FW: AW: Re: digital contents
predo at dist.dist.unige.it
Mon Sep 23 16:36:26 CEST 1996
> >The non-linearities are a major problem because they are present in
> >every term of the (4th order) differential equation the filter obeys to.
> >This makes the poles move in the s-plane for constant cutoff freq and Q.
> >The small signal analysis shows 4 coincident poles in -p (open loop).
> >The large signal analysis shows that the poles move between -p and the
> >origin of the s-plane. The static open loop gain also varies.

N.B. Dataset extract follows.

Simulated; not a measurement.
{"title": "Ordered monolayers of R–PO(OH)₂ (R = dodecyl) on bare Cu(100)", "method": "Plane-wave PAW DFT in VASP 6.6.1, at 0 K with no vibrations. rev-vdW-DF2 relaxed the structures, and r²SCAN+rVV10, optB88-vdW and BEEF-vdW are single points on those. The three vdW-DFs use VASP's recommended PAW datasets at 500 eV, and r²SCAN+rVV10 harder ones at 600 eV. The single points have real-space projectors, a dipole correction and on a metal a finer mesh of k-points than the relaxations. Smearing is Gaussian, of 0.15 eV on a metal and otherwise 0.03, and energies are extrapolated to none. At each density, rigid molecules with extended chains were packed from random starts, the learned potential PET-MAD-S with D3 relaxed and varied the best of those, and DFT relaxed the lowest few. The free molecule is the lowest of up to four conformers, with its chain extended.", "known_errors": "This kind of calculation missed our marks against measured monolayers, each of which was compared at its measured density, or else at the one with the lowest energy per molecule. For 30 layers the change of work function was off by 0.5 to 0.6 eV (65 to 83%, by the functional), mostly too negative, which is about as poor as guessing one value. Only 7 of those were measured from a clean face, and there rev-vdW-DF2 was off by 0.4 eV (54%). The tilts of 20 were 24° (121%) too large, the thicknesses of 10 were off by 20%, and the densities of 15 by 18%, both mostly too small. The energies are unchecked. A second, harder search of 55 random layers found a packing over 0.1 eV lower for 3 of them, by up to 0.3 eV (16%). It moved their changes of work function, which depend strongly on the packing, by about 0.14 eV (12%) on average, and by up to 1.6 eV. Finer k-points moved 16 layers' energies by at most 0.02 eV (0.3% on average). The layer is a perfect crystal with at most three molecules in its cell, on a flat face. So small a cell can space the heads unevenly, which overstates a layer's crowding. A real layer has disordered chains, domains and pinholes, and may rebuild the face, as thiolates do on Cu, Ag and Au by binding adatoms. The search started from the stated form of the head, with acidic protons free to move, so another form may be lower. No barrier to forming the layer, or to its falling apart, was calculated. The energies leave out the entropy that a gas loses on binding, and any solvent, so they don't by themselves say which density forms. On a metal, optB88-vdW's runs often stop before the vacuum level has settled, which leaves about 0.05 eV of noise in its work functions (5% of a change of 1 eV).", "face": {"name": "bare Cu(100)", "made": "The slab was cut from the bulk crystal, with 4 atomic layers. The lowest 2 are held at the bulk's places. It keeps the lattice constants of r²SCAN+rVV10, and was relaxed again in each layer's own cell."}, "molecule": {"formula": "C₁₂H₂₇O₃P", "smiles": "OP(=O)(O)CCCCCCCCCCCC", "R": "dodecyl"}, "equation": "R–PO(OH)₂ → RPO₃* + H₂", "notation": "* marks what is on the face, and a negative energy is downhill from the clean face and the gas. A tilt is from the face's normal, and the thickness runs from the clean face's highest atom to the molecules' highest, both other than H. The change of work function is that of the vacuum level over the face, against that under the slab.", "layers": [{"molecules_per_nm²": 5.26, "area_per_molecule_Å²": 19.0, "molecules_in_the_cell": 2, "k_points": "8×6", "energy_of_the_equation_per_molecule_eV": {"rev-vdW-DF2": -1.26, "r²SCAN+rVV10": -1.72, "optB88-vdW": -1.83, "BEEF-vdW": -0.34}, "energy_per_area_in_rev-vdW-DF2_eV_per_nm²": -6.6, "change_of_work_function_eV": {"rev-vdW-DF2": 0.32, "r²SCAN+rVV10": 0.45, "optB88-vdW": 0.41, "BEEF-vdW": 0.57}, "work_function_of_the_clean_slab_eV": {"rev-vdW-DF2": 4.81, "r²SCAN+rVV10": 4.66, "optB88-vdW": 4.83, "BEEF-vdW": 4.73}, "tilt_of_each_tail_degrees": [28, 30], "thickness_Å": 16.0, "gauche_bonds_within_the_cell's_tails": 0, "each_molecule's_bonds_to_the_face_Å": ["O–Cu 1.97, O–Cu 1.99, O–Cu 2.05, O–Cu 2.06, O–Cu 2.16", "O–Cu 1.91, O–Cu 1.93, O–Cu 2.03, O–Cu 2.05"], "packings_relaxed_with_the_potential": 78, "DFT's_other_packings_above_it_eV_per_molecule": [0.03, 0.03]}, {"molecules_per_nm²": 4.51, "area_per_molecule_Å²": 22.2, "molecules_in_the_cell": 2, "k_points": "5×7", "energy_of_the_equation_per_molecule_eV": {"rev-vdW-DF2": -1.91, "r²SCAN+rVV10": -2.34, "optB88-vdW": -2.45, "BEEF-vdW": -1.32}, "energy_per_area_in_rev-vdW-DF2_eV_per_nm²": -8.6, "change_of_work_function_eV": {"rev-vdW-DF2": -0.03, "r²SCAN+rVV10": 0.07, "optB88-vdW": 0.0, "BEEF-vdW": 0.22}, "work_function_of_the_clean_slab_eV": {"rev-vdW-DF2": 4.81, "r²SCAN+rVV10": 4.65, "optB88-vdW": 4.85, "BEEF-vdW": 4.73}, "tilt_of_each_tail_degrees": [34, 36], "thickness_Å": 15.2, "gauche_bonds_within_the_cell's_tails": 0, "each_molecule's_bonds_to_the_face_Å": ["O–Cu 1.90, O–Cu 1.92, O–Cu 1.95, O–Cu 2.14", "O–Cu 1.90, O–Cu 1.94, O–Cu 1.95, O–Cu 2.06"], "packings_relaxed_with_the_potential": 80, "DFT's_other_packings_above_it_eV_per_molecule": [0.14, 0.17]}, {"molecules_per_nm²": 3.94, "area_per_molecule_Å²": 25.4, "molecules_in_the_cell": 1, "k_points": "8×9", "energy_of_the_equation_per_molecule_eV": {"rev-vdW-DF2": -2.2, "r²SCAN+rVV10": -2.61, "optB88-vdW": -2.73, "BEEF-vdW": -1.68}, "energy_per_area_in_rev-vdW-DF2_eV_per_nm²": -8.7, "change_of_work_function_eV": {"rev-vdW-DF2": -0.08, "r²SCAN+rVV10": -0.01, "optB88-vdW": 0.0, "BEEF-vdW": 0.18}, "work_function_of_the_clean_slab_eV": {"rev-vdW-DF2": 4.82, "r²SCAN+rVV10": 4.66, "optB88-vdW": 4.84, "BEEF-vdW": 4.73}, "tilt_of_each_tail_degrees": [43], "thickness_Å": 13.9, "gauche_bonds_within_the_cell's_tails": 0, "each_molecule's_bonds_to_the_face_Å": ["O–Cu 1.94, O–Cu 1.95, O–Cu 1.98, O–Cu 1.98"], "packings_relaxed_with_the_potential": 80, "DFT's_other_packings_above_it_eV_per_molecule": [0.0]}], "between_the_densities": {"molecules_per_nm²_with_the_lowest_energy_per_molecule": {"rev-vdW-DF2": 3.94, "r²SCAN+rVV10": 3.94, "optB88-vdW": 3.94, "BEEF-vdW": 3.94}, "one_density_is_within_0.05_eV_of_the_lowest_in_every_method": true, "energy_of_each_added_molecule_eV": {"from 3.94 to 4.51 per nm²": {"rev-vdW-DF2": 0.1, "r²SCAN+rVV10": -0.4, "optB88-vdW": -0.5, "BEEF-vdW": 1.2}, "from 4.51 to 5.26 per nm²": {"rev-vdW-DF2": 2.7, "r²SCAN+rVV10": 2.0, "optB88-vdW": 1.9, "BEEF-vdW": 5.6}}, "note": "An added molecule's energy is a small difference between two layers, which magnifies their errors several times."}, "structure_of_one_layer": {"molecules_per_nm²": 3.94, "cell_Å": [[2.518, 5.035, 0.0], [-5.035, 0.0, 0.0], [0.0, 0.0, 42.0]], "atoms_Å": ["Cu -1.26 1.26 1.00 held", "Cu 0.00 2.52 2.78 held", "Cu 1.25 3.78 4.64", "Cu -0.03 -0.06 6.46", "Cu -1.26 3.78 1.00 held", "Cu -2.52 0.00 2.78 held", "Cu -1.24 1.26 4.64", "Cu -0.02 2.58 6.48", "Cu -3.78 1.26 1.00 held", "Cu -2.52 2.52 2.78 held", "Cu -1.26 3.77 4.64", "Cu -2.51 -0.01 6.44", "Cu 1.26 3.78 1.00 held", "Cu 0.00 0.00 2.78 held", "Cu -3.78 1.26 4.63", "Cu -2.51 2.53 6.44", "O -4.73 -0.04 8.36", "P -3.96 1.24 8.74", "O -2.57 1.25 7.96", "O -4.73 2.54 8.41", "C -3.51 1.18 10.48", "C -2.58 2.32 10.92", "C -2.02 2.07 12.32", "C -1.08 3.16 12.81", "C -0.47 2.85 14.18", "C 0.48 3.93 14.68", "C 1.09 3.61 16.04", "C 2.04 4.68 16.57", "C 2.65 4.34 17.93", "C 3.59 5.42 18.46", "C 4.18 5.09 19.83", "C 5.10 6.18 20.36", "H -4.44 1.15 11.07", "H -3.01 0.20 10.60", "H -3.13 3.28 10.88", "H -1.75 2.42 10.19", "H -1.49 1.09 12.32", "H -2.86 1.95 13.04", "H -0.26 3.29 12.07", "H -1.61 4.13 12.85", "H 0.06 1.88 14.13", "H -1.29 2.71 14.91", "H -0.05 4.90 14.74", "H 1.29 4.08 13.94", "H 1.63 2.64 15.98", "H 0.28 3.45 16.78", "H 2.85 4.85 15.83", "H 1.50 5.65 16.64", "H 3.19 3.38 17.85", "H 1.83 4.17 18.66", "H 4.41 5.59 17.74", "H 3.04 6.39 18.53", "H 3.35 4.92 20.55", "H 4.73 4.13 19.77", "H 5.53 5.92 21.34", "H 5.94 6.37 19.67", "H 4.56 7.14 20.48"]}, "run_times": ["rev-vdW-DF2 relaxation of a molecule in VASP, with the learned potential PET-MAD-S choosing the steps, 4 runs (43 atoms): 391 to 605 s each on 32 vCPUs (AMD EPYC, Intel Xeon).", "single points of a molecule in VASP, in rev-vdW-DF2, optB88-vdW, BEEF-vdW (43 atoms): 412 s on 32 vCPUs (AMD EPYC).", "single points of a molecule in VASP, in r²SCAN+rVV10 (43 atoms): 683 s on 32 vCPUs (AMD EPYC).", "rev-vdW-DF2 relaxation of a molecule in VASP, with the learned potential PET-MAD-S choosing the steps (2 atoms): 160 s on 8 vCPUs (AMD EPYC).", "single points of a molecule in VASP, in rev-vdW-DF2, optB88-vdW, BEEF-vdW (2 atoms): 206 s on 8 vCPUs (AMD EPYC).", "single points of a molecule in VASP, in r²SCAN+rVV10 (2 atoms): 183 s on 8 vCPUs (AMD EPYC).", "search over packings with the learned potential PET-MAD-S and D3, 2 runs (106 to 110 atoms): 588 to 762 s each on 32 vCPUs (AMD EPYC).", "rev-vdW-DF2 relaxation in VASP, with the learned potential PET-MAD-S choosing the steps, 10 runs (57 to 110 atoms): 1,028 to 5,144 s each on 32 vCPUs (AMD EPYC, Intel Xeon).", "rev-vdW-DF2 relaxation in VASP, with the learned potential PET-MAD-S choosing the steps, 7 runs (16 to 28 atoms): 561 to 1,315 s each on 16 vCPUs (AMD EPYC, Intel Xeon).", "single points in VASP, in rev-vdW-DF2, optB88-vdW, BEEF-vdW, 3 runs (57 to 110 atoms): 1,806 to 3,020 s each on 32 vCPUs (AMD EPYC).", "single points in VASP, in r²SCAN+rVV10, 6 runs (16 to 110 atoms): 1,083 to 4,048 s each on 32 vCPUs (AMD EPYC, Intel Xeon).", "single points in VASP, in rev-vdW-DF2, with spin, 3 runs (57 to 110 atoms): 804 to 1,244 s each on 32 vCPUs (AMD EPYC, Intel Xeon).", "single points in VASP, in rev-vdW-DF2, optB88-vdW, BEEF-vdW, 3 runs (16 to 28 atoms): 1,847 to 3,176 s each on 16 vCPUs (AMD EPYC).", "search over packings with the learned potential PET-MAD-S and D3 (57 atoms): 328 s on 16 vCPUs (AMD EPYC)."]}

> This really caught my attention! So far I have only looked at the
> nonlinearities as a cause of harmonics/distortion, and not shifting
> poles as well! This would mean that the cuttof frequency changes
> with signal input strength ...
The nonlinearities can be seen in both ways so long as reactive components
(capacitors) are present in the circuit.
> Now, this makes me question: (1) How are "poles" defined for
> large signal analysis? I only know this concept for linear circuits.
> How are they defined for nonlinear circuits? Time domain
> response for a certain input signal, and then inverse fourier
> transform? If so, for which input signal ??
Poles are defined for the small signal approximation. For large signals
the operating point moves and so does the (instantaneous) small signal
I'll make an example. Consider an envelope tracking automatic wha-wha.
It can be described as a time-varying n-pole band-pass filter. But if
x and y are signals (loose notation) and the function the whawha performs
is f() then f(x+y) != f(x) + f(y). So the system is not linear. This is
so because the transfer function is correlated to the input signal.
> (2) How *far* would these poles move? Usually, the signal amplitude
> thru the ladder is small in comparison with the bias current. (?)
It's not so small. The open loop poles almost touch (0,0) in the s-plane.
As to the closed-loop poles I never examined them in detail because I
would have to find the roots of a 4-th order polinomial. Currently I don't
have an algorithm for that. Nevertheless I tried to find a graphical
solution by means of roots-loci. The result is (I think): if the cutoff
frequency is close to the fundamental freq of the oscillator (not more
than 1 octave above it) then the closed-loop poles perform a kind of
> (Equations welcome (;->) )
The current (handwritten) documentation is 11 pages long and I'm studying
new integration algorithms. I'd like to make a paper out of it.